Australia’s famed never-say-die spirit once again came to the fore, when they staged a remarkable comeback against West Indies at Trent Bridge on Thursday. Nathan Coulter-Nile, who had an ODI average of 12.83 before Thursday, stunned West Indies with a 60-ball 92 to lift Australia from the depths of 38/4, with Steve Smith and Alex Carey, too, making laudable contributions.

Then, Mitchell Starc - the Player of the Tournament in the 2015 edition - snuffed out a tough West Indies fightback during the chase to finish with five wickets and deliver a 15-run win. Now, Australia once again meet the opposition against whom they began their remarkable ODI turnaround earlier this year - India.

Their opponents are riding their own wave of confidence, having announced themselves with a convincing victory against South Africa on Wednesday. The spin duo of Kuldeep Yadav and Yuzvendra Chahal, who wiped out half the South African line-up between them, might once again be a decisive factor. While Rohit Sharma seemed back in touch with his gritty century, KL Rahul’s resistance during a tough period of play must be heartening for team management.

Shikhar Dhawan and Virat Kohli might’ve failed in their first outing, but their track record against Australia, and the current form of Starc and Cummins, surely builds up towards an exciting contest.

Having done very little of note since arriving in England, the Indian captain will be keen to show his might against the quality Australia’s attack.
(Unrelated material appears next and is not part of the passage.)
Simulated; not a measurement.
{"formula": "MnAuSe2", "space_group": "R-3m", "property": "altermagnetism and spin splitting", "method": {"name": "r²SCAN", "program": "dft", "known_error": "Its classing of a given order agreed with a second analysis for all 137 antiferromagnets in our tests, so it is as sure as the calculated order and structure."}, "notes": ["The values leave out spin–orbit coupling.", "The remaining notes are on the crystal's structure and ground state.", "Without a U, r²SCAN can turn an insulating sulfide or selenide with moments into a metal, as r²SCAN did GaV₄S₈ in our tests, though most such metals had no gap in HSE06 either.", "r²SCAN can give a metal moments that are too large, or that the real one lacks, and can choose the wrong order."], "caution": "The crystal's structure or ground state is in some doubt; see the notes after the results.", "values": {"is_altermagnet": false, "largest_spin_moment_within_a_sphere_μB": 3.95}, "structure": {"cell": {"a": 3.77, "c": 22.693}, "sites": [["Mn", "3a", 0, 0, 0], ["Au", "3b", 0, 0, 0.5], ["Se", "6c", 0, 0, 0.3939]], "relaxed_in": "r²SCAN", "starting_structure": "a calculated one from the Open Quantum Materials Database"}, "ground_state": {"method": "r²SCAN", "program": "dft", "energy_above_hull_meV_per_atom": 54, "magnetic_order": "antiferromagnetic"}, "notes_on_the_results": {"notes": ["In the calculated order, spins are parallel out to 7.54 Å, and opposed in all of the Mn–Mn pairs at 7.87 Å and in all at 8.73 Å. The real crystal's pattern can be another.", "It isn't an altermagnet, since a translation takes one spin's atoms to the other's, which makes the two spins' bands the same at every k-point. None of the orders that were searched is one.", "The remaining notes are on the crystal's structure and ground state.", "The Mn ions lie on a symmetry axis and, by a rough count from the net moment, may have their d level partly filled, and no run started from a Jahn–Teller distortion that alternates from ion to ion. So r²SCAN could have missed a gap that needs such a distortion, or an order of the orbitals or charges."]}}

Kohli, the top-ranked batsman in the ICC ODI Rankings, has always produced his best against the five-time world champions, and will be raring to do so once again at the biggest stage.

Kohli’s equal in the opposition camp, Steve Smith was chiefly responsible for ending India’s World Cup campaign in the 2015 edition, when he made a century against them in the semi-final. The right-hander averages in excess of 50 against India, starkly ahead of his career average of 41.92. With his imperious wrist-work, Smith has his own way of countering spin bowling, and will be a key batsman for Australia in the middle overs.

A few isolated showers might be expected in the afternoon on an otherwise fine day with sunny spells throughout. Batting second has proved to be difficult at The Oval in this tournament so far, which makes the toss a crucial aspect. Dryness, and large square boundaries, might well bring the spinners into play.

Australia Aaron Finch plans to fire up his pace attack to put India under immediate pressure. “Having played India so much recently, we sometimes let Virat get off to a bit of a flier and let them get off the hook early,” said Finch.

“Once he gets into a rhythm he’s so hard to stop and you can’t afford to play catch up against great players and Rohit is the same. He’s so destructive when he starts to really put the pressure on you. You can’t afford to give them too much freedom but we can’t focus on just two players either, look at the rest of their batting line up. Those first ten or 15 balls it’s about making them take a risk and early wickets will be a real key.”

“Winning those last three games in India gave us some self-belief we can beat this side in their home conditions and that gives us real confidence coming into a game like this. It comes down to seizing the key moments. You have to believe you can beat them, because they are a world-class side with some all-time great players.”

“We’ve done our due diligence on every bowler but Bumrah’s obviously world class and he’s had a lot of success in the last 18 months,” added Finch. “All the guys are as well prepared mentally and tactically as they can be face everything we expect from them, they’ll be no surprises.